Amazon crisis
Description
Every conversation, no matter how formal or informal, has governing rules. Participants engage positions according to particular (usually unstated) conventions and patterns. Your overarching mission for this essay is to analyze a scholarly or public conversation. In other words, you’ll analyze the rhetoric of several written and related sources–those that grapple with the same question or specific concern. You’ll attempt to discover the quiet inner-workings of the conversation.
Step 1: The first step is focusing on a specific conversation. You’ll benefit from taking on an issue or topic related to your academic study or interests. Consider the following possibilities:
a contested issue at the heart of your academic discipline
a political or civic issue that has drawn a range of different voices
an issue related to a specific avocation (e.g. an artistic, hobbyist, or adventure society)
Step 2: Collect several published sources (three to five) that directly engage the issue. The sources need not take opposing positions, but try to seek out sources that diverge in opinion–as divergent opinions often reveal something about the nature of a conversation. Your sources may include written articles, speeches, presentations (e.g. TED Talks), or formal interviews. Please make certain you have transcripts of non-written sources.
Step 3: Analyze those sources thoroughly and try to discover the unstated rules of engagement, the rhetorical boundaries and currents, the discursive “dance,” in Gee’s terms. Using concepts from our shared reading, write an essay (of at least 1500 words) that explains how this conversation works. Consider the tensions, underlying values, and unstated assumptions among those sources. In class sessions, we will discuss a range of strategies for developing the essay. For now, consider these key invention questions, which can propel and frame your essay:
What are the discursive patterns among sources? What rhetorical trends and argumentative tactics do you detect? (Consider Gee’s discussion “On Being a ‘Real Indian.'”)
What are the discourse types most relied upon?
How does the conversation relate to broader cultural context? How has it emerged from historical tensions or similar conversations?
What unstated assumptions operate in the arguments? And how, specifically, do they work? What ideas or specific claims do they support or generate?
How well defined is the conservation? What are its borders? How do sources work to stretch the boundaries of the issue itself?
What is the exigence (the issue or condition addressed)? Is the conversation kairotic? Or why is it timely?
How does the conversation reinforce, rely on, or even push against ideology?
What is the main tension? What do the writers disagree about?
What are the subtle tensions? How do writers’ positions subtly diverge or chafe against one another?
How does genre matter to the conversation? How do the genre’s formal features figure into the claims, the tensions, and so on?

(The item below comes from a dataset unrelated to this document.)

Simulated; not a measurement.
{"series": "The size of S on a site of O in crystals with a gap, at the charge +2", "what_changes": "the host", "about": "These values are gathered from the members' own records, and the series may have further members that aren't given here. A pair of members is compared in the methods that have both. The methods disagree on it if two put it in opposite orders, each by more than any stated margin, and it's otherwise too close to tell if one is within that margin. Signs are counted likewise. A percentage is null where the mean size is within the margin. Agreement between methods doesn't show that they're right.", "quantities": [{"quantity": "the relaxation volume with the Fermi level tied to the conduction band's edge, in Å³", "methods_and_checks": ["Plane-wave PAW DFT, from supercells' stresses, with each method on its own lattice. Against measurements, and as a share of their mean size, HSE06 missed the volumes of 12 dopants in Si, Ge, GaAs and diamond by 20% on average, the pressure shifts of 16 levels in Si, Ge, GaAs and InP by 19%, and the traceless dipoles of 6 defects in Si and diamond by 26%, with every clear sign right. Most of those levels' shifts are largely the band's own. No other host was checked, and so no oxide or nitride."], "members": [{"member": "bixbyite In2O3", "HSE06": 27.3, "DD-r²SCAN": 26.2, "r²SCAN": 26.3}, {"member": "monoclinic HfO2", "HSE06": 7.1, "DD-r²SCAN": 8.2, "r²SCAN": 8.0}, {"member": "monoclinic ZrO2", "HSE06": 6.2, "DD-r²SCAN": 6.2, "r²SCAN": 6.4, "HSEsol": 6.8}, {"member": "polar Hf0.5Zr0.5O2 with its cations ordered", "HSE06": 17.6, "DD-r²SCAN": 17.9, "r²SCAN": 18.1}, {"member": "rock-salt MgO", "HSE06": 41.9, "DD-r²SCAN": 41.4, "r²SCAN": 41.0}, {"member": "β-Ga2O3", "HSE06": 25.7, "DD-r²SCAN": 24.9, "r²SCAN": 25.0}], "agreement": {"margin": 0.7, "all methods": {"on_each_member's_sign": {"agree": 6, "disagree": 0}, "on_each_pair's_order": {"agree": 15, "disagree": 0}}, "DD-r²SCAN against HSE06": {"on_each_member's_sign": {"agree": 6, "disagree": 0}, "on_each_pair's_order": {"agree": 15, "disagree": 0}, "mean_difference": -0.167, "mean_absolute_difference_as_percent_of_the_mean_size": 3.0, "mean_absolute_difference_in_changes_between_members_as_percent_of_their_mean_size": 6.0}, "r²SCAN against HSE06": {"on_each_member's_sign": {"agree": 6, "disagree": 0}, "on_each_pair's_order": {"agree": 15, "disagree": 0}, "mean_difference": -0.167, "mean_absolute_difference_as_percent_of_the_mean_size": 3.3, "mean_absolute_difference_in_changes_between_members_as_percent_of_their_mean_size": 5.9}}}]}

Do you sense a discourse community? In other words, does the conversation emerge from a identifiable and persistent membership of practitioners or adherents?
~Citing Sources~
The Key Sources: Please include at least three sources directly. In other words, cite at least three sources that constitute the conversation at hand. Please quote any passages, phrases, or sentences taken directly from those sources, and make sure to cite (with page numbers when appropriate).
Core Readings/Texts: Please integrate relevant terms and passages from our core readings (e.g. Crowley and Hawhee, Gee). Consider those passages or statements that we highlighted and discussed in class sessions–those that help you to understand and work with key concepts.
Secondary Outside Sources: You may integrate outside secondary sources that help to articulate the issue or to frame related concepts. As with all formal writing for this course, please cite and document passages and ideas taken from readings and your texts. Unless we discuss otherwise, please apply MLA format and citation style.
~Rhetorical Strategies~
Your overarching mission for this essay is to analyze the discourses of a published conversation. But you will do various other things along the way. In class, we will discuss specific strategies—including those we’ve observed in the core reading. The trickiest aspect, perhaps, is avoiding the temptation to argue about the issues themselves. Remember: we’re out to explain how the conversation works, not to participate in the arguments.